The data beneath this task has to be reprinted character for character.

== SUPPLIED INFORMATION ==

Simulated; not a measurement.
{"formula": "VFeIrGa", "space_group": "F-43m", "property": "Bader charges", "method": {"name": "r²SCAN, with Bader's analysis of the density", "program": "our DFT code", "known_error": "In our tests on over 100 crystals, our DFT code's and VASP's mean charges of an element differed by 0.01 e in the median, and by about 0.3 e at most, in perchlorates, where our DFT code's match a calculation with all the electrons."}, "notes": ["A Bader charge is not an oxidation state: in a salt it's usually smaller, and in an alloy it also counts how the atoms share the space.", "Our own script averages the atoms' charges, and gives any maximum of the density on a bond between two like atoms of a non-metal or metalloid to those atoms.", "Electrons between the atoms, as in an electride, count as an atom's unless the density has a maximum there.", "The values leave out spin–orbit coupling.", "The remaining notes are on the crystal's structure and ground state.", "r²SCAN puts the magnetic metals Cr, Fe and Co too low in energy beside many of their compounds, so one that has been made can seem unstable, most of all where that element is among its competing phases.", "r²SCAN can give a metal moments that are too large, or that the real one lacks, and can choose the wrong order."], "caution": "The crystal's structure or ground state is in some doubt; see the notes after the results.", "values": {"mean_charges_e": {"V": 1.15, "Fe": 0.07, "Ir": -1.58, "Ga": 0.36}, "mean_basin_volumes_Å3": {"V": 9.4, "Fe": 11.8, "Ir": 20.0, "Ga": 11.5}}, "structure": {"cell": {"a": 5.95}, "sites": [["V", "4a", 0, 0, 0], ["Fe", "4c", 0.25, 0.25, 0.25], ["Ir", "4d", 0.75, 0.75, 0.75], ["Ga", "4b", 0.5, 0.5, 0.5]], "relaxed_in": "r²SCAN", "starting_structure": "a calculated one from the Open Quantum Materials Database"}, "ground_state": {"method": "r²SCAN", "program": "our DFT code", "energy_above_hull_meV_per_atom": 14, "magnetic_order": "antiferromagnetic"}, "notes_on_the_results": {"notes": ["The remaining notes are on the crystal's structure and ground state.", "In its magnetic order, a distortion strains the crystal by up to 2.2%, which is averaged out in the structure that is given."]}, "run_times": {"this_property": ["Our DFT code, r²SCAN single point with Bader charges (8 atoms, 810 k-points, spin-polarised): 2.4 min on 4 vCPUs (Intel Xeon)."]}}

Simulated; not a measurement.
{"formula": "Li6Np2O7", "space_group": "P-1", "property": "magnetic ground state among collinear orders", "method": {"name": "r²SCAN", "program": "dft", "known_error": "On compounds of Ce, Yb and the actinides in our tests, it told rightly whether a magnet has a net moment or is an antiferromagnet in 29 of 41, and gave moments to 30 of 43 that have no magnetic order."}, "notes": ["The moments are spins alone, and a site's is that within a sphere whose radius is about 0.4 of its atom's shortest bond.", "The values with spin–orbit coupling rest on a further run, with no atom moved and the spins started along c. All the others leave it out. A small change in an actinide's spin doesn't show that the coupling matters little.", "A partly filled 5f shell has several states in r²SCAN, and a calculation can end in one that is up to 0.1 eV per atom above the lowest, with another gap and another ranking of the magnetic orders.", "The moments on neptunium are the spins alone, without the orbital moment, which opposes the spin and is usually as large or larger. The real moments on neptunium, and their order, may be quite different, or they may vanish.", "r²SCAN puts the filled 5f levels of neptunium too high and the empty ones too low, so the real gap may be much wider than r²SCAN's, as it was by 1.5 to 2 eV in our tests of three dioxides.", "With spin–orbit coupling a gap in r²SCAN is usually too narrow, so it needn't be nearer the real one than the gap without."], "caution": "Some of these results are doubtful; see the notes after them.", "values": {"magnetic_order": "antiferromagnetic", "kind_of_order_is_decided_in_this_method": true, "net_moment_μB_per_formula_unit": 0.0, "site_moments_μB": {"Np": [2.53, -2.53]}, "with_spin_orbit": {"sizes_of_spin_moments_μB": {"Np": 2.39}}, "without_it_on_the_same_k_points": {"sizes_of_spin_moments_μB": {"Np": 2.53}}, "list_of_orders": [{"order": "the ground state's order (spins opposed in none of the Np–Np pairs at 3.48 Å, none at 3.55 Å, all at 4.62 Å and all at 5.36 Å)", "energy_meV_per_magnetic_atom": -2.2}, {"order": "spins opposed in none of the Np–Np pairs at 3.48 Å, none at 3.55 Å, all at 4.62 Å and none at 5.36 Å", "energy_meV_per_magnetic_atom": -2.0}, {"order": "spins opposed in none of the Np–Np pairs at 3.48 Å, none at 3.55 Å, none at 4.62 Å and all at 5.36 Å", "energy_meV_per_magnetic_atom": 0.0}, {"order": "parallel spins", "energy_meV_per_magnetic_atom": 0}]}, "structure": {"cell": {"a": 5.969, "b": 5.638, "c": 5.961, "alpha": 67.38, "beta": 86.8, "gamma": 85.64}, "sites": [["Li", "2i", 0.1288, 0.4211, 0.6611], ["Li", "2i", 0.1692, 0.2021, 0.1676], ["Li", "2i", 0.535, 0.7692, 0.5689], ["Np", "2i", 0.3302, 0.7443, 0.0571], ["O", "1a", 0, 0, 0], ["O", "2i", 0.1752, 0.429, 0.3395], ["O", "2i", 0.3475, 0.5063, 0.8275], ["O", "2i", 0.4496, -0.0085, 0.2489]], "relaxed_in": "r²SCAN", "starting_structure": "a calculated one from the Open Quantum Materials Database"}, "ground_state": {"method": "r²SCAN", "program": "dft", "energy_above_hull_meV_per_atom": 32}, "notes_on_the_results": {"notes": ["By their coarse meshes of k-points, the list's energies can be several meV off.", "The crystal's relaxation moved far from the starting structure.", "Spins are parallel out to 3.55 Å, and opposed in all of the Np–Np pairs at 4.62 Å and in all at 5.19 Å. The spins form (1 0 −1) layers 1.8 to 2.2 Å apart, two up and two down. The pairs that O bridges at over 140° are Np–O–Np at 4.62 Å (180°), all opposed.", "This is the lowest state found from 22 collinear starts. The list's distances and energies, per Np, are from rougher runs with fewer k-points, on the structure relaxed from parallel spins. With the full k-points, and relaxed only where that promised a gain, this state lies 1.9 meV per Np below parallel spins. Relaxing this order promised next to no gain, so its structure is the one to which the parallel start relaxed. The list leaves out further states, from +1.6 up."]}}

===

EXERCISE RESPONSE —
Simulated; not a measurement.
{"formula": "VFeIrGa", "space_group": "F-43m", "property": "Bader charges", "method": {"name": "r²SCAN, with Bader's analysis of the density", "program": "our DFT code", "known_error": "In our tests on over 100 crystals, our DFT code's and VASP's mean charges of an element differed by 0.01 e in the median, and by about 0.3 e at most, in perchlorates, where our DFT code's match a calculation with all the electrons."}, "notes": ["A Bader charge is not an oxidation state: in a salt it's usually smaller, and in an alloy it also counts how the atoms share the space.", "Our own script averages the atoms' charges, and gives any maximum of the density on a bond between two like atoms of a non-metal or metalloid to those atoms.", "Electrons between the atoms, as in an electride, count as an atom's unless the density has a maximum there.", "The values leave out spin–orbit coupling.", "The remaining notes are on the crystal's structure and ground state.", "r²SCAN puts the magnetic metals Cr, Fe and Co too low in energy beside many of their compounds, so one that has been made can seem unstable, most of all where that element is among its competing phases.", "r²SCAN can give a metal moments that are too large, or that the real one lacks, and can choose the wrong order."], "caution": "The crystal's structure or ground state is in some doubt; see the notes after the results.", "values": {"mean_charges_e": {"V": 1.15, "Fe": 0.07, "Ir": -1.58, "Ga": 0.36}, "mean_basin_volumes_Å3": {"V": 9.4, "Fe": 11.8, "Ir": 20.0, "Ga": 11.5}}, "structure": {"cell": {"a": 5.95}, "sites": [["V", "4a", 0, 0, 0], ["Fe", "4c", 0.25, 0.25, 0.25], ["Ir", "4d", 0.75, 0.75, 0.75], ["Ga", "4b", 0.5, 0.5, 0.5]], "relaxed_in": "r²SCAN", "starting_structure": "a calculated one from the Open Quantum Materials Database"}, "ground_state": {"method": "r²SCAN", "program": "our DFT code", "energy_above_hull_meV_per_atom": 14, "magnetic_order": "antiferromagnetic"}, "notes_on_the_results": {"notes": ["The remaining notes are on the crystal's structure and ground state.", "In its magnetic order, a distortion strains the crystal by up to 2.2%, which is averaged out in the structure that is given."]}, "run_times": {"this_property": ["Our DFT code, r²SCAN single point with Bader charges (8 atoms, 810 k-points, spin-polarised): 2.4 min on 4 vCPUs (Intel Xeon)."]}}

Simulated; not a measurement.
{"formula": "Li6Np2O7", "space_group": "P-1", "property": "magnetic ground state among collinear orders", "method": {"name": "r²SCAN", "program": "dft", "known_error": "On compounds of Ce, Yb and the actinides in our tests, it told rightly whether a magnet has a net moment or is an antiferromagnet in 29 of 41, and gave moments to 30 of 43 that have no magnetic order."}, "notes": ["The moments are spins alone, and a site's is that within a sphere whose radius is about 0.4 of its atom's shortest bond.", "The values with spin–orbit coupling rest on a further run, with no atom moved and the spins started along c. All the others leave it out. A small change in an actinide's spin doesn't show that the coupling matters little.", "A partly filled 5f shell has several states in r²SCAN, and a calculation can end in one that is up to 0.1 eV per atom above the lowest, with another gap and another ranking of the magnetic orders.", "The moments on neptunium are the spins alone, without the orbital moment, which opposes the spin and is usually as large or larger. The real moments on neptunium, and their order, may be quite different, or they may vanish.", "r²SCAN puts the filled 5f levels of neptunium too high and the empty ones too low, so the real gap may be much wider than r²SCAN's, as it was by 1.5 to 2 eV in our tests of three dioxides.", "With spin–orbit coupling a gap in r²SCAN is usually too narrow, so it needn't be nearer the real one than the gap without."], "caution": "Some of these results are doubtful; see the notes after them.", "values": {"magnetic_order": "antiferromagnetic", "kind_of_order_is_decided_in_this_method": true, "net_moment_μB_per_formula_unit": 0.0, "site_moments_μB": {"Np": [2.53, -2.53]}, "with_spin_orbit": {"sizes_of_spin_moments_μB": {"Np": 2.39}}, "without_it_on_the_same_k_points": {"sizes_of_spin_moments_μB": {"Np": 2.53}}, "list_of_orders": [{"order": "the ground state's order (spins opposed in none of the Np–Np pairs at 3.48 Å, none at 3.55 Å, all at 4.62 Å and all at 5.36 Å)", "energy_meV_per_magnetic_atom": -2.2}, {"order": "spins opposed in none of the Np–Np pairs at 3.48 Å, none at 3.55 Å, all at 4.62 Å and none at 5.36 Å", "energy_meV_per_magnetic_atom": -2.0}, {"order": "spins opposed in none of the Np–Np pairs at 3.48 Å, none at 3.55 Å, none at 4.62 Å and all at 5.36 Å", "energy_meV_per_magnetic_atom": 0.0}, {"order": "parallel spins", "energy_meV_per_magnetic_atom": 0}]}, "structure": {"cell": {"a": 5.969, "b": 5.638, "c": 5.961, "alpha": 67.38, "beta": 86.8, "gamma": 85.64}, "sites": [["Li", "2i", 0.1288, 0.4211, 0.6611], ["Li", "2i", 0.1692, 0.2021, 0.1676], ["Li", "2i", 0.535, 0.7692, 0.5689], ["Np", "2i", 0.3302, 0.7443, 0.0571], ["O", "1a", 0, 0, 0], ["O", "2i", 0.1752, 0.429, 0.3395], ["O", "2i", 0.3475, 0.5063, 0.8275], ["O", "2i", 0.4496, -0.0085, 0.2489]], "relaxed_in": "r²SCAN", "starting_structure": "a calculated one from the Open Quantum Materials Database"}, "ground_state": {"method": "r²SCAN", "program": "dft", "energy_above_hull_meV_per_atom": 32}, "notes_on_the_results": {"notes": ["By their coarse meshes of k-points, the list's energies can be several meV off.", "The crystal's relaxation moved far from the starting structure.", "Spins are parallel out to 3.55 Å, and opposed in all of the Np–Np pairs at 4.62 Å and in all at 5.19 Å. The spins form (1 0 −1) layers 1.8 to 2.2 Å apart, two up and two down. The pairs that O bridges at over 140° are Np–O–Np at 4.62 Å (180°), all opposed.", "This is the lowest state found from 22 collinear starts. The list's distances and energies, per Np, are from rougher runs with fewer k-points, on the structure relaxed from parallel spins. With the full k-points, and relaxed only where that promised a gain, this state lies 1.9 meV per Np below parallel spins. Relaxing this order promised next to no gain, so its structure is the one to which the parallel start relaxed. The list leaves out further states, from +1.6 up."]}}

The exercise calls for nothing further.